Brothers Michael and Thomas Connelly were the sole shareholders of a corporation. The corporation obtained life insurance on each brother so that if one died, the corporation could use the proceeds to redeem his shares. When Michael died, the Internal Revenue Service assessed taxes on his estate, which included his stock interest in the corporation. According to the IRS, the corporation's fair market value includes the life insurance proceeds intended for the stock redemption. Michael's estate argues otherwise and sued for a tax refund. The district court agreed with the IRS, and so do we.
The Honorable Stephen R. Clark, Chief Judge, United States District Court for the Eastern District of Missouri.
I.
Before Michael died, he and Thomas owned Crown C Corporation, a building-materials company in St. Louis. Michael owned 77.18 percent of the 500 shares outstanding (385.9 shares); Thomas owned 22.82 percent (114.1 shares). To provide for a smooth transition of ownership upon either's death, the brothers and Crown together entered into a stock-purchase agreement. If one brother died, the surviving brother had the right to buy his shares. If the surviving brother declined, Crown itself had to redeem the shares. In this way, control of the company would stay within the family. The brothers always intended that Crown, not the surviving brother, would redeem the other's shares.
The stock-purchase agreement provided two mechanisms for determining the price at which Crown would redeem the shares. The principal mechanism required the brothers to execute a new Certificate of Agreed Value at the end of every tax year, which set the price per share by "mutual agreement." If they failed to do so, the brothers were supposed to obtain two or more appraisals of fair market value. The brothers never executed a Certificate of Agreed Value or obtained appraisals as required by the stock-purchase agreement. At any rate, to fund the redemption, Crown purchased $3.5 million of life insurance on each brother.

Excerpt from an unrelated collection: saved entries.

Compound & Symmetry & Case & Theory & Remark & Result \\
\hline
amorphous InGaZnO$_{4}$ & - & Ga atom (neighbours O at 1.81, 1.83 and 1.83 Å; nearest metal Zn at 2.54 Å; 2.81 Å from the defect) with the most spin in its sphere at an O vacancy holding one H (charge 0; as H on metal; the missing O was bonded to 1 Ga and 2 Zn; nearest metals Zn at 1.9 Å, Ga at 1.9 Å, Zn at 2.2 Å, Ga at 2.8 Å and Zn at 2.9 Å) & HSE06 on r2SCAN geometries & a learned potential made the glass; the structure isn't a minimum in HSE06; this form is never the stable one in HSE06 & site-projected s spin magnetisation (PAW sphere) 0.051 electrons; atomic p spin population (PAW sphere) 0.099 electrons; n$_{d}$↑ − n$_{d}$↓ in the atom's PAW sphere 0.021 electrons \\
a-SiOCN (11 at.% H, Si$_{40}$O$_{40}$N$_{18}$C$_{10}$H$_{14}$ supercell) & - & one HF molecule, most stable site in a single supercell, center 1.89 Å from the nearest unperturbed host atom, shortest guest–host distance d(H–O) = 1.56 Å, static & r2SCAN+rVV10 & the glass is a bond-switching model; for the intact gas, which may also react with the glass & maximum guest harmonic frequency in the frozen-host approximation 3130 cm^-1; 2nd largest harmonic wavenumber of the guest species with the host immobilized 950 cm^-1; 3rd highest guest harmonic frequency in the frozen-host approximation 790 cm^-1; rigid-host harmonic frequency ω of guest mode 4 (in descending order of frequency) 230 cm^-1; rigid-host harmonic frequency ω of guest mode 5 (in descending order of frequency) 140 cm^-1; rigid-host harmonic frequency ω of guest mode 6 (in descending order of frequency) 50 cm^-1 \\
reaction HCl* + O* → OH* + Cl* on Al-terminated γ-TiAl(110) & - & - & RPBE//rev-vdW-DF2 & - & barrier height from the separately adsorbed reactants 0.15 eV \\
the gas-phase ligand exchange SiH(CH3)3 + Zn(C2H5)2 → Si(CH2CH3)(CH3)3 + ZnH(C2H5) & - & - & ωB97M-V//ωB97X-D3(BJ) & not checked against measurements & enthalpic barrier at 298 K from infinitely separated reactants along the singlet reaction path 138.7 kJ/mol \\
gaseous CF3CH2CHF2 & - & name: 1,1,1,3,3-pentafluoropropane & CCSD(T)//ωB97X-D3(BJ) & not checked against measurements; the ion is at best metastable & adiabatic EA (anion rearranges during geometry optimization) -0.45 eV; E(neutral) − E(anion) at the rearranged anion geometry 1.88 eV \\
N in place of one Ti atom 1.0 Å below the Si-terminated C49-TiSi2(021) surface & - & axes a < c < b, N relaxes off the site & rev-vdW-DF2 & the real surface would probably be partly covered by its own adatoms; metastable, as a structure with a displaced host atom lies lower & z(N) − z(top atoms of clean surface) 0.26 angstrom; off-center displacement of N 2.26 angstrom; distance between N and the closest Si atom 1.73 angstrom; distance between N and the closest Ti atom 2.04 angstrom; Bader charge on N -1.98 e; largest host-lattice atomic displacement u$_{max}$ 0.40 angstrom \\
bromellite (beryllium oxide) & - & $\mathrm{F_{O}}$ defect, μ$_{i}$ = μ$_{i}$(pure element) for every species & r2SCAN with HSE06 band edges & not checked against measurements & formation energy with the Fermi level at midgap 1.45 eV; equilibrium charge state for a mid-gap Fermi level 1 e \\
Si dangling-bond defect (nearest neighbors: two O, one Si) near the Si$_{0.75}$Ge$_{0.25}$(110)/SiO$_{2}$ interface with the Si$_{0.75}$Ge$_{0.25}$ epitaxially strained to Si & - & 1.4 Å into the amorphous SiO2 from interface 1, total charge 0, reaction: Si• + NH3 → Si-NH2 + H & LC-ωPBE & one path at one site in one model; the released atom ends up bonded, not free; an end point may not be fully relaxed; the path dips below its end; not checked against measurements & E$_{FS}$ relative to neutral DB + NH$_{3}$(g) 0.06 eV \\
HCl adsorbed on bare TaC(100) & - & coverage 0.78 per nm², reacted: split into Cl (on Ta) and H (on Ta), 1 Cl-H bond opened & vdW-DF2 & the same calculation in r2SCAN+rVV10 missed its lab check; other products may be lower & energy change on reactive adsorption of the gas-phase molecule (negative if exothermic) -1.81 eV \\
cubic tungsten & Im$\bar{3}$m, no. 229 & diffusion of interstitial fluorine, exposed to F$_{2}$ at 1 bar, extrapolated from infinite dilution, ignoring compound formation & RPBE + harmonic transition-state theory on rescaled r2SCAN geometries and vibrations & not checked against measurements & log₁₀ of the permeability Φ (atoms m⁻¹ s⁻¹) at 100 °C -31.7; log₁₀ of the permeability Φ (atoms m⁻¹ s⁻¹) at 400 °C -9.6; log₁₀ of the permeability Φ (atoms m⁻¹ s⁻¹) at 800 °C 0.6 \\
an O vacancy holding one H in amorphous In-Zn oxide (In:Zn = 1:5) & - & Fermi level at the conduction band minimum, against ½O2 and ½H2 & DFT-r2SCAN & a learned potential made the glass; not checked against measurements; some of its traps are shallow in r2SCAN, and may ionise in a larger cell & site-to-site standard deviation of the formation energy in charge state -1 0.51 eV \\
monoclinic ordered Ga$_{0.125}$Al$_{0.875}$N & Cm, no. 8 & $\mathrm{O_{i}}$ defect, atomically ordered alloy & DD-RSH-CAM & a lower state may be missing; this method missed its lab check & trap level E$_{t}$ − E$_{v}$ (+1/0) 1.74 eV; trap depth E$_{c}$ − E$_{t}$ (+1/0) 4.25 eV; trap level E$_{t}$ − E$_{v}$ (0/−2) 3.80 eV; trap depth E$_{c}$ − E$_{t}$ (0/−2) 2.18 eV \\
•N≡Ga2Al center near the Si$_{3}$N$_{4}$ interface with polar Al$_{0.25}$Ga$_{0.75}$N surfaces & - & 1.0 Å into the Al0.25Ga0.75N from interface 2, the N face, (000-1), of Al0.25Ga0.75N against Si3N4, total charge 0, reaction: N-H + H′2 → N-H′ + HH′ & DFT-r2SCAN & one path at one site in one model; an end point may not be fully relaxed; the path dips below its end; more than one step, with one saddle converged; not checked against measurements & barrier height for the reverse reaction 1.57 eV \\
He + Kr system (two neutral atoms in free space) & - & screened-to-unscreened ratio of the internuclear potential, for the lowest state found & scalar-relativistic r2SCAN & this method missed its lab check on noble gases' repulsion below 80 eV & Coulomb screening function at an internuclear distance of 0.3 Å 0.182; Coulomb screening function at an internuclear distance of 0.35 Å 0.152; Coulomb screening function at an internuclear distance of 0.4 Å 0.130; Coulomb screening function at an internuclear distance of 0.45 Å 0.111; Coulomb screening function at an internuclear distance of 0.5 Å 0.0939; Coulomb screening function at an internuclear distance of 0.6 Å 0.0675 \\
monoclinic ZrO2 & P21/c & Cu on Zr's site & DFT-HSE06 & less sure for a partly filled d or f shell; the host's gap may be too narrow; this method missed its lab check & trap level E$_{t}$ − E$_{v}$ (+1/−1) 1.18 eV; trap depth E$_{c}$ − E$_{t}$ (+1/−1) 4.09 eV; trap level E$_{t}$ − E$_{v}$ (−1/−2) 1.39 eV; trap depth E$_{c}$ − E$_{t}$ (−1/−2) 3.87 eV; trap level E$_{t}$ − E$_{v}$ (−2/−3) 4.16 eV; trap depth E$_{c}$ − E$_{t}$ (−2/−3) 1.11 eV \\
[Ta(C$_{4}$H$_{4}$O$_{5}$)(OH)$_{3}$(H$_{2}$O)](aq) & - & distorted octahedral, singlet, ligand bound by 1 alcohol O and 1 carboxyl O, protonated at carboxyl O; ligand, in any protonation state: L-malate & B3LYP-D4/C-PCM with no outer waters & - & d(O–H) of the most positively charged hydrogen 0.972 angstrom; vibrational zero-point energy 395.6 kJ/mol; CN_Ta 6 \\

Calculated properties

At the DFT-HSE06 level, Au substituting for Ge (6-fold site) in Al6Ge5 in R-3c (1 in 20) (remark: doubtful: it includes the strain energy of another functional's geometry) shows a substitutional energy of 0.19 eV. According to DFT (LDA), a sheet of tetragonal ZrOTe in P4/nmm (1L) has a CBM depth below vacuum of 4.74 eV. According to vdW-DF2, neutral interstitial N (N_i) in triclinic VNCl4 in P-1 (36-atom supercell, referenced to the pure elements) (remark: doubtful: it includes the strain energy of another functional's geometry) has a defect formation energy of 0.77 eV. According to DFT-HSE06, orthorhombic ScNi2Pt2Zn in Imm2 has an electronic density of states near the Fermi level (within about 0.4 eV) of 0.400 states/eV per atom. At the MS2 level, neutral C in an interstitial position (C_i) in tetragonal Hf2SnSb3 in P-4m2 (24-atom supercell, referenced to the pure elements) (remark: doubtful: it includes the strain energy of another functional's geometry) shows a defect formation energy of 1.51 eV. At the DFT-r2SCAN level, a Cd-on-Hg substitution (CdHg) (site 5 of 5) in monoclinic Hg5SeTe4 in Cm (1 in every 15 substituted) shows a substitutional energy of -0.71 eV. According to r2SCAN+D3(BJ)-ATM, a sheet of tetragonal Ca3Cu2O4Br2 in I4/mmm (2-layer) has a computed electronic band gap of 0.00 eV. At the SOGGA level, a neutral vacancy on the P sublattice (VP) in monoclinic K3BP2 in C2/c (supercell of 24 atoms) shows a total spin magnetic moment of the cell of 0.999 μB and a largest on-site spin moment of 0.116 μB. According to vdW-DF-C09, an In-on-Ag substitution (InAg) in tetragonal MoPd9Ag2 in P4/mmm (1 in every 4 substituted) has an electronic density of states near the Fermi level (within about 0.4 eV) of 0.930 states/eV per atom. According to r2SCAN+SOC, a (001) film of ScAs (thickness ~14 Å, Y replacing the outermost Sc atoms) has a workfunction of 3.90 eV. According to DFT-HSE06, a Mn-on-Cr substitution (MnCr) in trigonal Zr3CrAl2C2 in P3m1 (1 in every 4 substituted) has a substitutional energy of 0.28 eV. According to DFT-HSE06, the (110) tetragonal HfZrMoZn surface in P4mm (9.5 Å thin film) has an electronic density of states near the Fermi level (within about 0.2 eV) of 0.754 states/eV per atom. According to DFT (LDA), P substituting for Se in a sheet of PtTa2S4Se2 (1 in 10) (remark: doubtful: it includes the strain energy of another functional's geometry) has a substitutional energy of 0.90 eV. At the DFT-r2SCAN level, tetragonal RaMnSbF in P4/nmm (remark: not the ground state) shows an electronic density of states near the Fermi level (within about 0.2 eV) of 0.437 states/eV per atom, a spin polarisation in the vicinity of the Fermi level of -30.59 % and a largest on-site spin moment of 4.099 μB. At the DFT-HSE06 level, the (11-20) trigonal Cs3Rb3Bi2 surface in P3m1 (16.1 Å thin film) (remark: doubtful) shows a computed electronic band gap of 0.25 eV. At the SevenNet-l3i5 (machine-learned potential) level, a neutral S vacancy (site 2 of 7) in Mo3ReS7Te in Pm (24-atom cell, from the pure elements) (remark: doubtful: it includes the strain energy of another functional's geometry) shows a defect formation energy of 2.88 eV. According to DFT-PBEsol, monoclinic Co4Pt4Ni5Rh in Pm has a cell volume per atom of 12.3 Å³ per atom. According to DFT-HSE06, the (11-20) hexagonal La2AsSb surface in P6_3/mmc (4.4 Å thin film) has a computed electronic band gap of 1.18 eV. At the HSE03 level, the (11-20) trigonal Ru3RhPt2 surface in P3m1 (4.1 Å thin film) shows a computed electronic band gap of 0.00 eV. According to SG4, the (10-11) surface of V7W6 in R-3m (4.2 Å film) has a workfunction of 4.25 eV. At the DFT-r2SCAN level, a Cd-on-Zn substitution (CdZn) in stannite Cu2ZnGeS4 (1 in every 5 substituted) shows a lattice parameter a of 5.320 Å, a lattice parameter c of 10.61 Å, a mean dopant-site bond length (CN = 4) of 2.524 Å and a relative change in volume per atom of 1.359 %. At the DFT-HSE06 level, the (110) surface of MoPt2 in Immm (11.3 Å film) shows a workfunction of 5.38 eV. According to DFT-r2SCAN, the (001) monoclinic K2IrCl2Br4 surface in C2/m (11.7 Å thin film) has an electronic density of states near the Fermi level (within about 0.2 eV) of 0.439 states/eV per atom, a spin polarisation in the vicinity of the Fermi level of -90.60 % and a largest on-site spin moment of 0.581 μB. According to DFT-HSE06, S substituting for N (next to 3 Hf and 3 Sc) in Sc4Hf3TaN8 in R-3m (1 in 16) has an electronic density of states near the Fermi level (within about 0.4 eV) of 0.215 states/eV per atom. At the HSE12s level, the (10-10) hexagonal ZrTaAlC surface in P6_3mc (5.5 Å thin film) shows a computed electronic band gap of 0.00 eV. At the r2SCAN+SOC level, the (001) tetragonal CaLa4N4 surface in I4/m (10.5 Å thin film) shows a workfunction of 2.16 eV. At the DFT-HSE06 level, B substituting for Zn (site 1 of 6) in AgZn3GaS5 in P1 (1 in 12) shows a computed maximum gap around the Fermi energy of 1.722 eV, a computed ε(lowest unoccupied) − ε(highest occupied) of 0.631 eV, a total spin magnetic moment of the cell of 1 μB and a largest on-site spin moment of 0.241 μB. According to DFT (LDA), NbMnRuIr in F-43m has an electronic density of states near the Fermi level (within about 0.2 eV) of 0.488 states/eV per atom, an average Fermi velocity of 3.968 10⁵ m/s, a spin polarisation in the vicinity of the Fermi level of 30.33 % and a largest on-site spin moment of 3.466 μB. According to PET-OMat-S (machine-learned potential), orthorhombic Sc3RhGaAl2Sn2 in Amm2 has a lowest zone-centre optic mode frequency (negative when imaginary) of 92.03 cm⁻¹. At the DFT-PBEsol level, the (100) tetragonal CaRh2Si2 surface in I4/mmm (4.0 Å thin film) shows a workfunction of 4.17 eV. At the PBEsol+DMFT level, LaMnSbO6 in P312 shows a largest long-lived d-shell local moment in the paramagnetic state of 2.973 μB and a largest instantaneous d-shell moment m_inst of 3.171 μB. At the DFT-PBEsol level, a neutral vacancy on the Yb sublattice (VYb) (12-fold site) in tetragonal YbSi3 in I4/mmm (supercell of 64 atoms) (remark: doubtful) shows an electronic density of states near the Fermi level (within about 0.4 eV) of 0.778 states/eV per atom.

After Michael died in 2013, Crown received the life insurance proceeds and redeemed his shares for $3 million. The actual redemption transaction was part of a larger, post-death agreement between Thomas and Michael's son, Michael Connelly, Jr., resolving several estate-administration matters. No appraisals were obtained pursuant to the stock-purchase agreement. Instead, the Connellys declared that they had "resolved the issue of the sale price of [Michael's] stock in as amicable and expeditious [a] manner as is possible" and that they "have agreed that the value of the stock" was $3 million. That figure effectively valued Crown, based on Michael's 77.18 percent share, at $3.89 million. The rest of the proceeds, about $500,000, went to fund company operations.
Thomas is the executor for Michael's estate. In 2014, the estate filed a tax return reporting that Michael's shares were worth $3 million. To value the shares, Thomas relied solely on the redemption payment, rather than treating the life insurance proceeds as an asset that increased the corporation's value and hence the value of Michael's shares. All told, this resulted in an estate tax of about $300,000, which was paid.
The IRS audited the estate's return. It concluded that the estate had undervalued Michael's shares by simply relying on the $3 million redemption payment instead of determining the fair market value of Crown, which should include the value of the life insurance proceeds. Taking the proceeds into account, Crown was worth $3 million more than the estate had determined—about $6.86 million. So according to the IRS, just before redemption, Michael's estate actually had a 77.18 percent stake in a $6.86 million company—worth about $5.3 million. As a result, the IRS sent a notice of deficiency to the estate for $1 million in additional tax liability. The estate paid the deficiency and sued for a refund. See 26 U.S.C. § 7422; 28 U.S.C. § 1346(a)(1).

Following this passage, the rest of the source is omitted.